Coordinated by the Grand Junction Area Chamber of Commerce, the Young Entrepreneurs Academy turns middle and high school students into the chief executive officers of startup ventures. Over the course of 30 weeks, the students come up with new products and services, write business plans, pitch their ideas to investors and develop their brands. By the end of the program, they oversee fully functioning enterprises they can continue to operate.

Chinn, a 14-year-old eighth grader at Redlands Middle School, runs Colorado Bike Armor, a startup that sells a nylon wrap that protects bicycle frames from scratches and weathering.

Chinn won the people’s choice award for his division at the Young Entrepreneurs Academy Saunders Scholars Competition in New York.

Chinn won a local “Shark Tank” style pitch competition to join the 60 students at the national event. Chinn beat out 12 other students in his division to win the people’s choice award.

Darcy Weir, YEA program manager for the Grand Junction Area Chamber of Commerce, said the award was based on a text-to-vote campaign. “The amount of support Toly had from Grand Junction was really amazing.”

Weir said the chamber promoted voting.
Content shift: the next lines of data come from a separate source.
First-principles data

| formula | symmetry | case | functional | remark | highest optical phonon frequency at Γ [cm^-1] | experimental value |
|---|---|---|---|---|---|---|
| tetragonal Bi2O2Se | No. 139 | - | GGA-PBE | without LO-TO splitting | 422 | - |
| PbSc2ZrO6 | R32 | - | SevenNet-l3i5+D3(BJ) (machine-learned potential) | without LO-TO splitting | 693 | - |
| rhombohedral HgGeO3 | No. 155 | - | SevenNet-l3i5 (machine-learned potential) | without LO-TO splitting | 651 | - |
| full-Heusler AlFe2Nb | - | +1.5% biaxial strain in (001), no Poisson relaxation | PET-OMat-S (machine-learned potential) | without LO-TO splitting | 324 | - |
| orthorhombic ordered NbAs0.5P0.5 | No. 44 | +0.5% uniaxial strain parallel to [100] | MACE-MPA-0 (machine-learned potential) | without LO-TO splitting | 288 | - |
| monoclinic GeSi2 | No. 12 | - | Tersoff (force field) | without LO-TO splitting | 532 | - |
| In4Te2SeS | Pm | - | MACE-MPA-0 (machine-learned potential) | without LO-TO splitting | 266 | - |
| Mo3S4Se2 | - | 2D form, strained -1% along both in-plane axes | Stillinger-Weber (force field) | without LO-TO splitting | 495 | - |
| Fe4PtNi2 | R-3m | - | EAM (force field) | without LO-TO splitting | 286 | - |
| YSc2InN4 | P2/m | -1% uniaxial strain along [001] | GGA-PBE | without LO-TO splitting | 599 | - |
| monoclinic NaGeI3 | No. 11 | - | PET-OMat-S (machine-learned potential) | without LO-TO splitting | 170 | - |
| rhombohedral InGaY2N4 | No. 160 | - | MACE-MPA-0+D3(BJ) (machine-learned potential) | without LO-TO splitting | 541 | - |
| hexagonal AlN | No. 194 | +1.5% uniaxial strain parallel to [11-20] | MEAM (force field) | without LO-TO splitting | 710 | AlN (F-43m): highest zone-centre phonon = 646 cm⁻¹ (film, infrared spectroscopic ellipsometry) |
| InN | F-43m | +1% uniaxial strain along [111] | GGA-PBE | without LO-TO splitting | 434 | InN (F-43m): highest zone-centre phonon = 457 cm⁻¹ (film, Raman scattering) |
| trigonal AlGa3As3Sb | No. 156 | - | GFN1-xTB (tight binding) | without LO-TO splitting | 370 | - |
| tetragonal ordered Sn0.5Ge0.5C7 | No. 115 | biaxial ε_∥ = +1%, (001) plane | GGA-PBE | without LO-TO splitting | 1171 | - |
| Ba2FeNbO6 | P4/mmm | - | GGA-PBEsol | not the ground state; without LO-TO splitting | 604 | - |
| trigonal AlGaBAs3 | No. 156 | - | r²SCAN | without LO-TO splitting | 632 | - |
| orthorhombic VBiO4 | No. 65 | - | GGA-PBEsol | without LO-TO splitting | 682 | VBiO4 (monoclinic, C2/c): highest zone-centre phonon = 825 cm⁻¹ (powder, Raman spectroscopy) |
| rhombohedral HgMgSeTe | No. 160 | - | PET-OMAD-S (machine-learned potential) | without LO-TO splitting | 242 | - |
| orthorhombic NiSi | No. 59 | biaxial ε_∥ = -0.75%, (001) plane | GGA-PBE | without LO-TO splitting | 398 | NiSi (Pnma): highest zone-centre phonon = 398 cm⁻¹ (film, Raman scattering at room temperature) |
| tetragonal NbZrN2 | No. 123 | +3.6% biaxial strain in (001), no Poisson relaxation | MACE-MPA-0 (machine-learned potential) | without LO-TO splitting | 378 | - |
| WSeTe | - | 2D form, strained +4.8% along both in-plane axes | MACE-MPA-0 (machine-learned potential) | without LO-TO splitting | 240 | - |
| trigonal GaBNAs | No. 156 | using the GaBNP cell parameters | MACE-MPA-0 (machine-learned potential) | without LO-TO splitting | 684 | - |
| tetragonal GaNO4 | No. 82 | - | GGA-PBEsol | without LO-TO splitting | 901 | - |
| GeSi3 | P-4m2 | - | GGA-PBEsol | without LO-TO splitting | 486 | Si0.75Ge0.25 (diamond-type random alloy, Fd-3m): highest zone-centre phonon = 502 cm⁻¹ (film, 300 K, Raman scattering) |
| wurtzite ZnS | P63mc | - | PBE+D3(BJ) | without LO-TO splitting | 341 | ZnS (F-43m): highest zone-centre phonon = 277 cm⁻¹ (Raman scattering at room temperature) |
| trigonal AlGa2P2As | No. 156 | - | GFN1-xTB (tight binding) | without LO-TO splitting | 366 | - |
| tetragonal NiCoFe2 | No. 123 | - | EAM (force field) | without LO-TO splitting | 278 | - |
| monoclinic TaAsO | No. 12 | - | MACE-MPA-0 (machine-learned potential) | without LO-TO splitting | 679 | - |
| rhombohedral SiO2 | No. 155 | - | GGA-PBE | without LO-TO splitting | 1123 | SiO2 (rutile (stishovite), P42/mnm): highest zone-centre phonon = 967 cm⁻¹ (Raman scattering) |
| tetragonal HfSe2 | No. 136 | - | GGA-PBEsol | without LO-TO splitting | 248 | - |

In addition, the principal at Redlands Middle School, which Chinn attends, made an announcement during a school day when the polls were open so students could vote for Chinn.

Smith, a 13-year-old eighth grader at Redlands Middle School, runs MyCharger. She developed a phone charger that cuts off after two hours to reduce the threat of fire when powering up phones at night.

Whitesides, a 12-year-old sixth grader at Redlands Middle School, operates Oops Bakery and offers customers a choice of dough and ingredients in the cookies she bakes for them.

Bittle, an 18-year-old student who’s home schooled, runs Lily’s Truffles and makes and sells handmade truffles with custom flavors.

Other participants in the latest class are just as inventive with their ventures.

Kael Seivers, a 14-year-old eighth grader at West Middle School, has developed headphones with a computer card that work without a connection to a cell phone or computer.

John Miller, a 13-year-old seventh grader at Caprock Academy, markets a blanket with three layers that enables customers to sleep under the layer in which they’re most comfortable.

Tyler Hill, a 12-year-old sixth grader at Redlands Middle School, sells customized books based on how customers complete questionnaires.

Reigan Sander, a 14-year-old student who attends Redlands Middle School, invents and produces board and card games.

Kellen Piper, a senior at Fruita Monument High School student, offers a subscription service in which customers receive political merchandise.

Samuel Grover, an 11th grader at Central High School, offers online advertising for local restaurants.

The participants said starting and running businesses can be challenging, especially in making time for the ventures, school and other activities.

“You have to manage your time wisely,” Chinn said.

Sievers said it’s sometimes difficult to keep up. “There’s a gap between remembering things and actually doing them.”

Sander said there’s a process of trail and error to endure and entrepreneurs often have to improvise.

The participants were unanimous, though, in recommending the Young Entrepreneurs Academy.

And several of the participants said they hope to build on their experiences in the program and launch additional ventures.

Whitesides said she’d like to start a bakery. Bittle said she hopes to someday own a cafe and catering service.